It’s always a pleasure to write liner notes, to have a chance, before an album is released and given shape by the impressions of its listeners, to converse with the artist and put forth an initial, fledgling view.
Nathan Moody invited me to write a short essay to accompany de/Still, a “musical score” that he created as an aural interpretation of TJ Norris’ photography. Which is to say, my liner notes, which appear below, are an interpretation of music that is an interpretation of images, those images themselves an interpretation of the world as Norris perceives it.
“Palimpsests All the Way Down”
Distant yapping, all rancor and bluster. Line interference, twitching in the ether. Burbling percussion, undulating to its own metronome. Wild-west guitar, casting shadows of sagebrush and end times. Piano chords, melting like tape in the noon sun. Orchestration buried amid static and hum. Drones mixed with fleeting bits of conversation.
The individual sounds that comprise Nathan Moody’s elegiac accompaniment to TJ Norris’ images can often be identified by the ear and characterized by the imagination. Not one of these sounds, however, stands alone. Each component sonic element is heard amid other sonic elements, mixed in close proximity even as they may sway across the stereo spectrum. Likewise, the place where one such sound object ends and the next sound object begins is entirely unclear, deliberately so. Cause and effect intermingle, as foreground and background blur into layers upon layers of detritus. It’s palimpsests all the way down.
If the trusty telephone poll that has born the weight of countless concert flyers could, itself, sing, this is how it would sound.
If the alleyway coated in dirt, graffiti, and memories could have its own voice, this is how it would sound.
If the works of TJ Norris were performed as intentional graphic scores, this is how it would sound. Because it does.
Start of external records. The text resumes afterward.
At the r2SCAN meta-GGA level, MnB4 in Pnnm shows a largest local moment of 0.74 Bohr magnetons, a μ_0M_s of 0.00 T, a spin polarization ratio at the Fermi energy (absolute value) of 0.00 % and an energetic preference for ferromagnetism over the lowest-lying alternative ordering of -15 meV per magnetic atom.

potassium niobate [Pm-3m, #221], +2% biaxial strain in the (001) plane by PET-MAD-S 1.6+D3(BJ) (machine-learned potential) => lowest zone-center optical phonon frequency (negative if imaginary) -276.2 cm^-1
FeNi3S8 [R-3, #148] by MACE-MPA-0 (machine-learned potential) => compression modulus 114 GPa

[DFT (PBEsol)] tetragonal Bi2O2S (space group #139), (101) facet, film 10.9 angstroms in thickness: mean nearest-neighbour (NN) spacing = 2.326 angstrom, extent of the slab's atomic coordinates along the surface normal = 9.568 angstrom, minimum distance between any two atoms = 2.159 angstrom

Calculated properties

[RPBE//rev-vdW-DF2] surface reaction CH₃C(ads) + O(ads) → CH₂C(ads) + OH(ads) on Mo(110) (remark: not checked against measurements): reaction energy (each species adsorbed separately) = 1.19 eV
[rev-vdW-DF2//r²SCAN+rVV10] amorphous SiO2 with 4.1 OH per nm², reaction O-H* + Ru(tmm)(CO)3 → O-Ru(CO)3(tmm·H)* (Ru(tmm)(CO)3 = tricarbonyl(trimethylenemethane)ruthenium) at a full inhibitor layer of trimethoxy(phenyl)silane (bound by SiPh(OMe)3 + H* → SiC8H11O2* + CH4O; 2.1 per nm²), less one molecule per cell,, 1.45 nm² cell (remark: not checked against measurements; one patch of a glass that a learned potential made; the reference layer relaxed to a lower form; the slab has a lower form): reaction energy (from the separated reactants to the adsorbed products) = -0.42 eV
[rev-vdW-DF2] dissociation of adsorbed SiCl₂(CH₃)₂ into adsorbed SiCl(CH₃)₂ and Cl on Ru(0001) (remark: not checked against measurements): reaction energy (each species adsorbed separately) = -1.70 eV
[r²SCAN+rVV10//rev-vdW-DF2] dissociation AlH₂(Me-amd)* → AlH₂* + Me-amd* on the Ir(111) surface, Me-amd: N,N'-dimethylacetamidinate (remark: this method puts whole depositions too far uphill; a bond is so stretched that an adsorbate may be little more than its pieces): reaction energy (each species adsorbed separately) = 0.41 eV
[r²SCAN+rVV10] amorphous phase of HfSiO₄, reaction Hf-O + H2O → Hf-OH + H-O of one molecule with one Hf-O bond, at one 1.98 Å bond picked as typical, with the attacked Hf bonded to 6 O, and the leaving O to 1 Si and 1 Hf at an angle of 134° to the bond (remark: this method missed its lab check on reaction energies; a learned potential made the glass; other bonds change too; the search is unsure in glasses with a metal; the attacked bond doesn't fully break): reaction energy (from the free gas and the empty glass, negative if favourable) = -0.04 eV
[optB88-vdW//r²SCAN+rVV10] amorphous Al₂O₃ with 7.2×10¹⁴ OH/cm², reaction C5H9O2* + H2 → tBuCOOH + H* at a full inhibitor layer of pivalic acid (bound by tBuCOOH + OH* → C5H9O2* + H2O; 3.6 per nm²), 1.11 nm² cell (remark: r2SCAN+rVV10 missed its lab check on layers' densities and losses; one patch of a glass that a learned potential made; the slab has a lower form): reaction energy (from the separated reactants to the adsorbed products) = 0.99 eV, reaction energy (from the separated reactants to the separated products) = 2.39 eV, desorption energy of the gaseous product = 1.40 eV
[RPBE//rev-vdW-DF2] bond scission in CH₃C(CH)N* yielding CH₂C(CH)N* + H* on hexagonal MoSi₂(10-11) terminated by Si atoms (remark: not checked against measurements): reaction energy (each species adsorbed separately) = 0.33 eV
[r²SCAN+rVV10] clean Cu(111) surface, reaction RuO4 → RuO3* + O* at a full inhibitor layer of aniline (bound by aniline → C6H6N* + ½ H2; 5.4 per nm²), less one molecule per cell,, 1.48 nm² cell (remark: not checked against measurements): reaction energy (from the separated reactants to the adsorbed products) = -2.32 eV
[rev-vdW-DF2] surface reaction CH₃C(CH₂)N(ads) + O(ads) → CH₃C(CH)N(ads) + OH(ads) on W(110) (remark: not checked against measurements): reaction energy (each species adsorbed separately) = 0.75 eV
[r²SCAN+rVV10//rev-vdW-DF2] NH₂NH(a) → NHNH(a) + H(a) on the Rh(111) surface with a preadsorbed fluorine density of 11.9 atoms/nm², 1.01 nm² cell (remark: not checked against measurements; the slab's lower magnetic state isn't used): reaction energy (each species adsorbed separately) = 1.30 eV
[rev-vdW-DF2//r²SCAN+rVV10] Si(100)-(2×1), with one H on each dimer atom, etch step (*Si)2(*SiH)SiF + F(g) → (*Si)2SiF2 + *SiH• (F• breaking the Si-Si dimer bond), 1.18 nm² cell (remark: not checked against measurements): reaction energy (from the separated reactants to the product) = -4.12 eV
[r²SCAN+rVV10//rev-vdW-DF2] SiHBr* → SiBr* + H* on Si-terminated TiSi(210) (b < c < a) (remark: not checked against measurements): reaction energy (each species adsorbed separately) = 0.25 eV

DFT results

ZnHgSSe (P3m1) by PBEsol → cell volume per atom 23.7 A^3/atom
In2AlP2As (P-3m1), on the lattice of In2AlP2Sb by r2SCAN → DOS near E_F (about ±0.2 eV) 0.433 states/eV per atom
SnPb2SiO8 (Immm) by HSE06 → calculated direct gap E_g,dir 1.398 eV
Mg2Cd3S5 (Cm) by PBEsol → maximum zone-centre vibrational frequency of the computational cell 345.9 cm^-1
AgAuMg2 (P4/mmm) by OFR2 → cell volume per atom 17.3 A^3/atom
Cu2TeBr6 (R-3) by HSE06+D3 → calculated direct gap E_g,dir 2.596 eV
Ga2AlAg3S6 (P31m) by r²SCAN+D3(BJ) → m_e* 0.38 m_0
CdCsClBr2 (P21/m) by PBEsol → polycrystalline shear modulus in the Voigt-Reuss-Hill approximation 7.21 GPa, VRH-averaged elastic modulus E 19.03 GPa, ν_H 0.319, longitudinal sound speed in the polycrystalline material 2.497 km/s, transverse acoustic velocity v_T in polycrystalline form 1.286 km/s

Like Norris’ elegantly layered pictures, Moody’s music is an act of collage, a tribute to chance delights amid the flotsam of human existence. And like Norris’ work, Moody’s never loses sight — despite the emphasis on wear and tear, on time and decay, on fragments and atmosphere — of the urge to appeal, to attract, to please. Even in its dingiest moments, the score finds its foundation in melodic through lines and soulfully resonant structures.